Explore the material:
[1] Using the Mr. Freeze text below, explain in one or two sentences why the scene in which Freeze zaps Gordon and O'Hara is described as "pretty disturbing".
[2] According to the Mr. Freeze text, who changed the course that the show had set for the character, and in what year?
[3] List all actors that the Mr. Freeze text identifies as having played that villain on Batman ’66.
BEGIN Passage shown
As any Batman ’66 fan knows, three different actors played the villain Mr. Freeze on the show: George Sanders, Otto Preminger, and Eli Wallach. Any discussion of Mr. Freeze on the show prompts the question: Which Freeze do you like best? And, which Freeze script do you like best? In this episode, we give our answers to those questions, as well as exploring how the show set the course for the character in the comics (at least until Paul Dini changed it in 1992), potential reasons for the lack of Mr. Freeze in season three, and more.
ALSO: A Bat-research lab looking at the recently-recovered Adam West Nick at Night pilot “Cartoon Lost and Found,” Jose Fajardo’s “Batman Boogaloo,” and your response to our Lego Batman episode!
-- The Joker, in a line cut from "The Joker's Epitaph"
Otto's episode is the most fun to watch despite all the "WILD"s and eyebrow rubbing. Besides False Face Green Ice is the closest the show came to horror with Freeze zapping Gordon and O'Hara. It's pretty disturbing between Freeze's surreal appearance in the vent and his victims's terror as they try and fail to escape. The effects are top-notch, from the chilling sound (reminding me of Lost in Space f/x) and the frozen doors and the way the ice slowly blocks them from sight. Both actors do a convincing job. Something just awful in the way Gordon struggles to speak.
I think it was a case of stupid Batman when he tells Dick "I think he tried to tell me something." Really?! You mean using a phone to communicate---you don't say! Still, there's more good moments than bad in this two-parter like the little touches of Batman sliding on the icy floor and Robin using his cape to wipe the ice off O'Hara. And classic GCPD...let's not get an axe and break the door down but rather assume they're both dead.
END Passage shown
BEGIN Data block
"Al", "N", "Al", "N", "Al", "N", "Al", "N", "Al", "N", "Al", "N", "Al", "N", "Al", "N", "Al", "N", "Al", "N", "Al", "N", "Al", "N", "Al", "N", "Al", "N", "Al", "N", "Al", "N", "Al", "N", "Al", "N", "Al", "N", "Al", "N", "Al", "N", "Al", "N", "Al", "N", "Al", "N", "Al", "N", "Al", "N", "Al", "N", "Al", "N", "Al", "N", "Al", "N", "Al", "N", "Al", "N", "Al", "N", "Al", "N", "Al", "N", "Al", "N", "Al", "N", "Al", "Al", "Al", "N", "N", "Al", "N", "N", "Al", "Al", "N", "Al", "N", "N", "N", "Al", "N", "N", "Al", "Al", "N", "Al", "Al", "N", "N", "N", "N", "Al", "Al", "Al", "N", "Al", "Ti", "Ti", "Ti", "Pt", "Pt", "Pt", "Pt", "Ti", "Pt", "Pt", "Pt", "Pt", "Pt", "Pt", "Pt", "Pt", "Pt", "Pt", "Pt", "Pt", "Ti", "Ti", "Ti", "Ti", "Pt", "Pt", "Pt", "Pt", "Pt", "Pt", "Pt", "Pt", "Pt", "Pt", "Pt", "Pt", "Ti", "Ti", "Ti", "Ti"], "cartesian_positions_angstrom": [[-5.57, 6.708, -15.708], [-4.704, 2.913, -15.336], [-3.246, 5.378, -15.655], [-2.42, 1.671, -15.59], [-0.919, 4.09, -15.647], [-0.123, 0.32, -15.426], [1.372, 2.825, -15.31], [-3.996, 9.007, -15.359], [0.985, 4.922, -13.574], [-7.682, 5.721, -13.381], [-1.765, 5.464, -13.341], [-2.909, 2.76, -13.204], [-4.707, 5.687, -13.345], [-6.319, 7.899, -13.191], [-0.279, 2.697, -13.113], [-3.107, 7.652, -13.182], [-9.279, 5.09, -11.277], [0.002, 5.002, -11.251], [-6.217, 8.141, -11.257], [-6.23, 5.063, -11.257], [-0.043, 3.045, -11.214], [-3.111, 4.978, -11.224], [-3.1, 8.11, -11.269], [-3.113, 3.12, -11.118], [1.561, 5.567, -10.328], [-4.656, 7.496, -10.352], [-7.765, 7.486, -10.333], [-1.559, 7.467, -10.332], [-4.668, 5.61, -10.305], [-1.591, 2.482, -10.283], [-1.542, 5.58, -10.303], [-7.754, 5.602, -10.268], [1.555, 3.091, -8.543], [1.558, 4.984, -8.512], [-4.661, 8.064, -8.552], [-4.664, 4.984, -8.508], [-4.67, 3.087, -8.538], [-1.552, 3.079, -8.509], [-1.552, 4.977, -8.503], [-7.762, 4.986, -8.491], [-3.108, 5.573, -7.626], [0.001, 5.574, -7.627], [-0.0, 0.601, -7.619], [-6.209, 5.578, -7.615], [-6.21, 7.474, -7.628], [-3.111, 7.471, -7.627], [0.005, 2.498, -7.617], [-3.116, 2.499, -7.618], [-3.106, 4.988, -5.823], [-3.108, 3.089, -5.833], [0.002, 4.988, -5.824], [0.002, 3.09, -5.832], [-6.211, 4.987, -5.82], [-3.108, 8.061, -5.837], [-0.001, 0.014, -5.821], [-6.211, 8.062, -5.839], [-4.659, 2.501, -4.931], [-1.553, 5.576, -4.931], [-1.553, 2.501, -4.931], [1.553, 5.576, -4.931], [-4.659, 7.475, -4.931], [-4.659, 5.576, -4.931], [1.553, 2.501, -4.931], [-7.765, 5.576, -4.931], [-1.553, 4.988, -3.138], [-1.553, 3.089, -3.138], [1.553, 4.988, -3.138], [1.553, 3.089, -3.138], [-4.659, 4.988, -3.138], [-4.659, 3.089, -3.138], [-7.765, 4.988, -3.138], [-4.659, 8.062, -3.138], [-3.106, 2.501, -2.242], [0.0, 5.576, -2.242], [0.0, 2.501, -2.242], [0.0, 0.602, -2.242], [-3.106, 7.475, -2.242], [-3.106, 5.576, -2.242], [-6.212, 7.475, -2.242], [-6.212, 5.576, -2.242], [0.0, 4.988, -0.448], [0.0, 3.089, -0.448], [0.0, 0.014, -0.448], [-6.212, 8.062, -0.448], [-3.106, 4.988, -0.448], [-3.106, 3.089, -0.448], [-6.212, 4.988, -0.448], [-3.106, 8.062, -0.448], [-1.553, 2.501, 0.448], [1.553, 5.576, 0.448], [1.553,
END Data block
Results:
[1] The scene combines Freeze's surreal appearance in the vent with the terror of his victims as they try and fail to escape.

[2] Paul Dini, in 1992.

[3] George Sanders, Otto Preminger, and Eli Wallach.